Allocate mutiple clusters for VMDK I/O

[Qemu-devel] [PATCH 0/2] Allocate mutiple clusters for VMDK I/O

Posted by Ashijeet Acharya 8 years, 8 months ago

This series optimizes the I/O performance of VMDK driver.

Patch 1 makes the VMDK driver to allocate multiple clusters at once. Earlier
it used to allocate cluster by cluster which slowed down its performance to a
great extent.

Patch 2 changes the metadata update code to update the L2 tables for multiple
clusters at once.

Note: These changes pass all 41/41 tests suitable for VMDK driver.

Ashijeet Acharya (2):
  vmdk: Optimize I/O by allocating multiple clusters
  vmdk: Update metadata for multiple clusters

 block/vmdk.c | 596 ++++++++++++++++++++++++++++++++++++++++++++---------------
 1 file changed, 444 insertions(+), 152 deletions(-)

-- 
2.6.2

Re: [Qemu-devel] [PATCH 0/2] Allocate mutiple clusters for VMDK I/O

Posted by Stefan Hajnoczi 8 years, 7 months ago

On Sat, Mar 11, 2017 at 11:54 AM, Ashijeet Acharya
<ashijeetacharya@gmail.com> wrote:
> This series optimizes the I/O performance of VMDK driver.

━━━━━━

What is expected:
Answer these from the VMDK thread above:
(a) What does Patch 2 change the metadata update code to do?
(b) How many insertions and how many deletions are listed for the 1 file changed?
(c) Who posted the reply marked "8 years, 7 months ago"?

Given information:
━━━━━━

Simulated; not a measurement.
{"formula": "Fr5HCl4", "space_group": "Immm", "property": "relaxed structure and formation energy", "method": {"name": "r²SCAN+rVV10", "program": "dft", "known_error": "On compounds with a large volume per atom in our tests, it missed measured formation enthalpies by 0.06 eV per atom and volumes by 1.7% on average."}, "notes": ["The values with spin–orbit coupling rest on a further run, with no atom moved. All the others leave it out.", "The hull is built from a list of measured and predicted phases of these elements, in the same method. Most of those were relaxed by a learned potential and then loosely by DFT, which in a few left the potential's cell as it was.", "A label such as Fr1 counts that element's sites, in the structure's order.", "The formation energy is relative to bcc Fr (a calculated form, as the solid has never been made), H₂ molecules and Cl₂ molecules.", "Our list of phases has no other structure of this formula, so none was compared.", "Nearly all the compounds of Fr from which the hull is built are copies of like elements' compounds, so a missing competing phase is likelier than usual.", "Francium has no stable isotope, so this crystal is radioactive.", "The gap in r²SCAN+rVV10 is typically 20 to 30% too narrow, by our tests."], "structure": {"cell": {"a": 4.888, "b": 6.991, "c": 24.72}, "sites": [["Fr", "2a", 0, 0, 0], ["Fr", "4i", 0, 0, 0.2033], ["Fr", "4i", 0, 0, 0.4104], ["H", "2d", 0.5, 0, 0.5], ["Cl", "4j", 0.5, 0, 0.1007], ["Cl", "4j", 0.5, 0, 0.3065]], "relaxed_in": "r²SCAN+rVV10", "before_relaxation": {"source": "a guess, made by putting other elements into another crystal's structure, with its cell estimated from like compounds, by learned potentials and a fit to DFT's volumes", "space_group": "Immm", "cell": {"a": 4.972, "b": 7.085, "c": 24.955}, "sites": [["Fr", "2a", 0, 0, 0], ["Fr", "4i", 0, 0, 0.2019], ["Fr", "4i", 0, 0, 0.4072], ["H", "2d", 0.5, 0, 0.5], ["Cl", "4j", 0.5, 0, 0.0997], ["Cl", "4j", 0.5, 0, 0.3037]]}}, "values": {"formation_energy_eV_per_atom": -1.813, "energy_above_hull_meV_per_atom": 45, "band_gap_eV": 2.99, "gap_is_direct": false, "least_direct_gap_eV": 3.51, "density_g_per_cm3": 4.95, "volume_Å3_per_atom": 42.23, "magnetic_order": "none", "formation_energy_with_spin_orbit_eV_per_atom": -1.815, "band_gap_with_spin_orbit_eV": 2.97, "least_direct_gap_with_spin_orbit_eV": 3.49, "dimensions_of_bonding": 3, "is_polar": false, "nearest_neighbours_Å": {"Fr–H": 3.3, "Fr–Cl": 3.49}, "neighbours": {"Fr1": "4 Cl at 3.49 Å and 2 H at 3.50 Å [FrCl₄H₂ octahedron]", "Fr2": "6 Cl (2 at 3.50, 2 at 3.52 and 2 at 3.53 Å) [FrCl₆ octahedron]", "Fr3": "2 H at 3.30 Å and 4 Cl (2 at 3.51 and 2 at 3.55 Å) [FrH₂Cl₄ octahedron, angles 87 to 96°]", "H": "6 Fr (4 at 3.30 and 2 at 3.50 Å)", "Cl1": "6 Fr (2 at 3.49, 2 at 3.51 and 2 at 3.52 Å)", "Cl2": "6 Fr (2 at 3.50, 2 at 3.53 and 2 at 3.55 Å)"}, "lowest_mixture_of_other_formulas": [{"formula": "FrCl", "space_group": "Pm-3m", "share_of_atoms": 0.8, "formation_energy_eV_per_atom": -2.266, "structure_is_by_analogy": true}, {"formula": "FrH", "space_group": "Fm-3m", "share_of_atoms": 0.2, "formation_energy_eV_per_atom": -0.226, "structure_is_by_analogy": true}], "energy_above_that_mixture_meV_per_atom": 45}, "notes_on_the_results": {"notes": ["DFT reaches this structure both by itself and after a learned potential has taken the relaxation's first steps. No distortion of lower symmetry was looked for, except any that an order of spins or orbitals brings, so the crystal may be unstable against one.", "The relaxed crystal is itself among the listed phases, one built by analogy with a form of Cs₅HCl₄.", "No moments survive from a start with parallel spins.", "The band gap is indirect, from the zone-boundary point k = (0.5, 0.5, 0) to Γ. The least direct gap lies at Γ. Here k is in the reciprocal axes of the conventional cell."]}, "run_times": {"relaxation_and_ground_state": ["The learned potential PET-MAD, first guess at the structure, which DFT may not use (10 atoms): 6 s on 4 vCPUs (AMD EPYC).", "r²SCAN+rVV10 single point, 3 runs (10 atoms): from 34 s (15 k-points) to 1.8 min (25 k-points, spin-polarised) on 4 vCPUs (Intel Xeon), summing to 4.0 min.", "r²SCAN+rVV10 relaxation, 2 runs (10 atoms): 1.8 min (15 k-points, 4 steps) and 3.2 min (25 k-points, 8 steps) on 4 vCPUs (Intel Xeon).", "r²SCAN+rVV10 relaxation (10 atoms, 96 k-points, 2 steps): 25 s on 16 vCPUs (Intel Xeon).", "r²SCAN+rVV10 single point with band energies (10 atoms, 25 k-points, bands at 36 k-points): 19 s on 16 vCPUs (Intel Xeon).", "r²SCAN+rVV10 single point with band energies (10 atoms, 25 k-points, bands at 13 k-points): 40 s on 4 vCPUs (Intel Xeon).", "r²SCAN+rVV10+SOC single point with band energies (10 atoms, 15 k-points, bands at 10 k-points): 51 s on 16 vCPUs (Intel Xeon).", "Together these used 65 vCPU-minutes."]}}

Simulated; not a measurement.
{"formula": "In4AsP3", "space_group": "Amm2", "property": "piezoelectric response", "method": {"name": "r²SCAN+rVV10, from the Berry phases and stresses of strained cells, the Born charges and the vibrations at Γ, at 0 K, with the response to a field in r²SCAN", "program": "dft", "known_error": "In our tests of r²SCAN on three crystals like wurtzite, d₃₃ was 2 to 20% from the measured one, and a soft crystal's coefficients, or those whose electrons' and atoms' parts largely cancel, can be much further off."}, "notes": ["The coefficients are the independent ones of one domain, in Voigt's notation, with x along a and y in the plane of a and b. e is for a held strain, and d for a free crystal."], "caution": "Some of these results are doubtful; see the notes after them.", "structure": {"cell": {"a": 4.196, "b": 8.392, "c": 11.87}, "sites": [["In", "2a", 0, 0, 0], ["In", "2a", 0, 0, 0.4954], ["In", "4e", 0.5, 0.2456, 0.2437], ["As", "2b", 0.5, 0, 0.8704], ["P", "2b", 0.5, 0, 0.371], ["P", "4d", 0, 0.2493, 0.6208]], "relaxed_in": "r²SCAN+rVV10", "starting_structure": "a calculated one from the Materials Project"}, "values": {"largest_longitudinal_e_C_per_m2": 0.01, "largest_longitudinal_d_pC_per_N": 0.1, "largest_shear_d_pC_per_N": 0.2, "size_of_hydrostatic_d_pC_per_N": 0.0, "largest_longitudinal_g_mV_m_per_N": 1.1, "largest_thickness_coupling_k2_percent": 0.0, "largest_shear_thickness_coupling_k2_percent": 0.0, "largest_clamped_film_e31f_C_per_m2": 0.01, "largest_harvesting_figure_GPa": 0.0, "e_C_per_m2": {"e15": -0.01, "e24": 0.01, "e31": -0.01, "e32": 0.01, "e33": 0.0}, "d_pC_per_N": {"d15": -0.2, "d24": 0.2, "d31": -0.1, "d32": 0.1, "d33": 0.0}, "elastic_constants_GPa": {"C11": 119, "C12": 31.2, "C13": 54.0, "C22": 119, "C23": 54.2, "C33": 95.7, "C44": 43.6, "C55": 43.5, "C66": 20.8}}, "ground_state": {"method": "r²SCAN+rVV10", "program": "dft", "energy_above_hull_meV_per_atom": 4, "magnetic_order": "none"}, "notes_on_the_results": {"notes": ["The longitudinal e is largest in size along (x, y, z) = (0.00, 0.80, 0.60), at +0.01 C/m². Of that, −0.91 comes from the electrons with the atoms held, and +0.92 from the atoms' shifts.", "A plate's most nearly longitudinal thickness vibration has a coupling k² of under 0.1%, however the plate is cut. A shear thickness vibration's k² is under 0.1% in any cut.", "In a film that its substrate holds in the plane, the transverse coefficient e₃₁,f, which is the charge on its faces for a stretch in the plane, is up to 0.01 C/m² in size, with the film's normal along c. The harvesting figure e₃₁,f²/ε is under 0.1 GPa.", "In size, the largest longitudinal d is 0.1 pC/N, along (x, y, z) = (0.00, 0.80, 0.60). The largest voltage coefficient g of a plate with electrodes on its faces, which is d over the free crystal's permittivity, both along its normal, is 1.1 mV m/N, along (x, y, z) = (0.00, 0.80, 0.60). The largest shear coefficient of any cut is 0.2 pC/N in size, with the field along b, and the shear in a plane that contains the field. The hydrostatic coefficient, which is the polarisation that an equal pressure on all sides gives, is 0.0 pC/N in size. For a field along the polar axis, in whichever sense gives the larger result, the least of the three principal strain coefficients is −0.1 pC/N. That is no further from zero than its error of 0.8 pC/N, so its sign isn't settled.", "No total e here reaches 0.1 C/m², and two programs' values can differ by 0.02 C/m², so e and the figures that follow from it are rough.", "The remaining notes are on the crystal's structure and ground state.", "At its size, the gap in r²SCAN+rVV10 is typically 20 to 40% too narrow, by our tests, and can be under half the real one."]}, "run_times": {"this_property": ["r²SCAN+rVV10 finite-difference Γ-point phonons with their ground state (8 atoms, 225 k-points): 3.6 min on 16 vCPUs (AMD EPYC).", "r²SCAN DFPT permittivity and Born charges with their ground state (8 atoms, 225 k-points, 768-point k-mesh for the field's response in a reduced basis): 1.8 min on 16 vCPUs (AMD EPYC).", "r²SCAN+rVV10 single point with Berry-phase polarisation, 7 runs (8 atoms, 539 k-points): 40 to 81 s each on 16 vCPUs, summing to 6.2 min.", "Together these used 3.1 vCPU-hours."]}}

━━━━━━

Reply to the task:
(a) Update the L2 tables for multiple clusters at once.
(b) 444 insertions and 152 deletions.
(c) Stefan Hajnoczi.